Various

The NYFA Collection - 25 Years of New York New Music

BY Glen HallPublished Oct 19, 2010

This five-CD set by the New York Foundation for the Arts provides an expansive, refreshingly open-minded overview of the new music scene in New York over the past two-and-half decades. The 61 tracks cover a whole lot of territory and summarizing the set's contents frustratingly leaves out a whole lot.
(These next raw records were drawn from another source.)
Simulation summary

Task: estimate the HSE06 result for a neutral O monovacancy in Rb4IrO4 (I4/m) (36-site supercell) (remark: not the ground state).
Answer: calculated occupied-unoccupied gap 0.412 eV, net magnetic moment of the simulation cell (spin only) 8 μ_B and maximum spin magnetic moment on a single atom 1.435 μ_B

Q: What does r2SCAN+D3(BJ)+SOC give for a neutral native Hf interstitial in HfTa2Pt2S10 (P-1) (30-atom supercell, referenced to the pure elements) (remark: doubtful: it includes the strain energy of another functional's geometry)?
A: The defect formation energy is -2.67 eV.

Q: What does r2SCAN give for Al5Sb3Se3 (Pmm2)?
A: The lattice parameter a is 4.169 angstrom, the unit-cell edge length b is 12.47 angstrom, the unit-cell edge length c is 6.024 angstrom, the volumetric mass density is 3.908 g/cm3, the mean nearest-neighbour distance is 2.472 angstrom and the average distance from Al to its 4 nearest neighbors is 2.567 angstrom.

Task: estimate the LDA result for the NiCu3 (001) surface (Pmmn) (4.3 Å thick film).
Answer: near-Fermi-level density of states (DOS, window half-width ≈ 0.2 eV) 0.583 states/eV per atom

Task: estimate the AM05 result for the La3Co (001) surface (Pnma) (16.2 Å thick film) (remark: doubtful: it includes the strain energy of another functional's geometry).
Answer: surface energy per unit area 1.12 J/m2

Task: estimate the PBEsol result for the La3Pd2Ag (11-20) surface (R-3c) (7.7 Å thick film) (remark: doubtful: the cells may differ in a second way, such as a distortion that only some of them made, so their differences needn't come from the stated change).
Answer: work function φ 2.90 eV

Q: What does HSE06 give for the (010) surface of Ru2PtAl3 (Cmmm) (12.6 Å film)?
A: The work function φ is 4.87 eV.

Task: estimate the MVS result for a neutral Hf-on-P antisite in HfPd2P2 (P-3m1) (30-atom cell).
Answer: near-Fermi-level density of states (DOS, window half-width ≈ 0.4 eV) 0.462 states/eV per atom

Task: estimate the LDA result for the Ba2SnBi2 (100) surface (P4/mbm) (12.6 Å thick film) (remark: doubtful: it includes the strain energy of another functional's geometry).
Answer: surface energy per unit area 0.56 J/m2

Q: What does HISS give for O-site S (site 2 of 7) in BaCdP2O7 (P-1) (1 of 28 replaced)?
A: The calculated largest E_g near the Fermi energy is 5.931 eV and the calculated occupied-unoccupied gap is 5.931 eV.

Task: estimate the HSE06 result for Cu4In2Al2S6TeSe (P1).
Answer: formation enthalpy -0.72 eV per atom

Task: estimate the PBEsol result for a (101)-cut slab of TaAu (around 12 Å thick, {111} surface in the parent cubic setting, substitutional Nb on the outermost Ta sites).
Answer: work function φ 4.61 eV

Task: estimate the PBEsol+SOC result for LaCu2P2 (P4/nmm).
Answer: near-Fermi-level density of states (DOS, window half-width ≈ 0.2 eV) 0.200 states/eV per atom

Q: What does PBEsol give for Nb3Ge (Cmcm)?
A: The near-Fermi-level density of states (DOS, window half-width ≈ 0.4 eV) is 0.683 states/eV per atom and the ω_max(Γ) of the simulation cell is 259.0 cm⁻¹.

Q: What does HSE06 give for CdAlSbSe (R3m)?
A: The calculated direct band gap is 1.230 eV and the reciprocal of the direction-averaged inverse hole effective mass is 0.215 m_e.

In experiments on bulk HfS2 (C6), the band gap is 1.96 eV (indirect).
Q: What does LDA give for a sheet of HfS2 (R-3m) (1 layer)?
A: The calculated band gap E_g is 0.98 eV.

Task: estimate the mBEEF result for a neutral O monovacancy (next to 3 Mg and 1 Sn) in Mg3ZnSn2O8 (Imm2) (28-atom supercell, referenced to the pure elements) (remark: doubtful: it includes the strain energy of another functional's geometry).
Answer: defect formation energy 5.19 eV

Task: estimate the mBEEF result for ScRh4Ga3 (Pmmm).
Answer: near-Fermi-level density of states (DOS, window half-width ≈ 0.4 eV) 0.290 states/eV per atom

Task: estimate the HISS result for Y3Pd2Mg (P4/mmm).
Answer: near-Fermi-level density of states (DOS, window half-width ≈ 0.4 eV) 0.546 states/eV per atom

Q: What does r2SCAN give for As-site Si in Al6N5As (R3) (1 of 4 replaced)?
A: The lattice parameter a is 5.651 angstrom, the unit-cell edge length c is 15.62 angstrom, the avg. dopant–NN distance (4 neighbors) is 2.297 angstrom and the per-atom volume change ΔV/V_0 is 0.052 %.

Task: estimate the r2SCAN result for ZrAu2Ga (Fm-3m).
Answer: near-Fermi-level density of states (DOS, window half-width ≈ 0.4 eV) 0.332 states/eV per atom

Task: estimate the PBEsol result for Ga substituting for In in CsCl-type RhIn (Pm-3m) (1 in 16).
Answer: ΔE_sub -0.26 eV

Task: estimate the r2SCAN result for Ga-site Cu in Ba3Ga2Si4 (C2/m) (1 of 6 replaced).
Answer: near-Fermi-level density of states (DOS, window half-width ≈ 0.4 eV) 0.388 states/eV per atom

Q: What does PBEsol give for a neutral Ti-on-Al antisite defect in Ti3Nb2Al2C3 (R-3m) (40-atom supercell, referenced to the pure elements)?
A: The defect formation energy is 1.21 eV.

Task: estimate the vdW-DF3-opt1 result for a neutral Mo monovacancy in TaNb2Mo2Si10 (Fmmm) (45-atom supercell, referenced to the pure elements) (remark: doubtful: it includes the strain energy of another functional's geometry).
Answer: defect formation energy 4.62 eV

Task: estimate the HSE12 result for the CoSnF6 (10-10) surface (R-3) (4.5 Å thick film).
Answer: magnetization M 0.38 μB per atom

Task: estimate the DD-RSH-CAM result for Bi2O2Se (I4/mmm).
Answer: calculated largest E_g near the Fermi energy 1.039 eV and calculated occupied-unoccupied gap 1.039 eV

Q: What does HSE06 give for the (110) surface of Ta5Pt (C2/m) (12.7 Å film)?
A: The near-Fermi-level density of states (DOS, window half-width ≈ 0.2 eV) is 0.539 states/eV per atom.

Q: What does PBEsol+DMFT give for the Fe2CuAl3 (110) surface (P4/mmm) (6.1 Å thick film)?
A: The highest long-lived on-site d-electron moment in the paramagnetic (PM) phase is 1.208 μ_B, the largest instantaneous d-shell magnetic moment is 2.006 μ_B and the QP mass enhancement is 2.381.

Task: estimate the HSEsol result for a (010)-cut slab of Ba3Cu2O5 (roughly 8 angstroms thick, using the ordered phase's crystallographic axes, outermost barium atoms replaced by calcium).
Answer: calculated band gap E_g 1.12 eV

Task: estimate the EAM (force field) result for Fe2Pd8Au (C2/m) (remark: without LO-TO splitting).
Answer: highest-frequency Γ mode without LO–TO splitting 213 cm⁻¹

Q: What does r2SCAN give for Zr substituting for Nb (3-fold site) in HfNb2WC3 (R3m) (1 in 14)?
A: The near-Fermi-level density of states (DOS, window half-width ≈ 0.4 eV) is 0.355 states/eV per atom.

But here's a taste: composer/deep listening guru Pauline Oliveros' "Sound Patterns and Tropes" for voices and percussion combines notation, improvisation and some snippets of Americana; Electronic Music Foundation founder/composer Joel Chadabe goes all-electronic, using two Theremins and some algorithmic software controllers to "conduct" on "Solo"; Andy Teirstein's "Rhapsody" revisits Renaissance melodicism and sonorities with boy sopranos and undulating string lines; saxophonist Rudresh Mahanthappa's Asian-flavoured "Are There Clouds in India?" jazz swings thoughtfully; sax/drum duo Iconoclast's "No Wave Bitte" moves with lively mechanicality; and Jose Halac's close-mic deconstruction of bass clarinet sounds is an intriguing extension of Horacio Vaggione's "Kitab," with its clouds of clicks, tongue slaps and pad noise tap dancing. 25 Years is a fascinating, thought-provoking, educational, wonderful resource.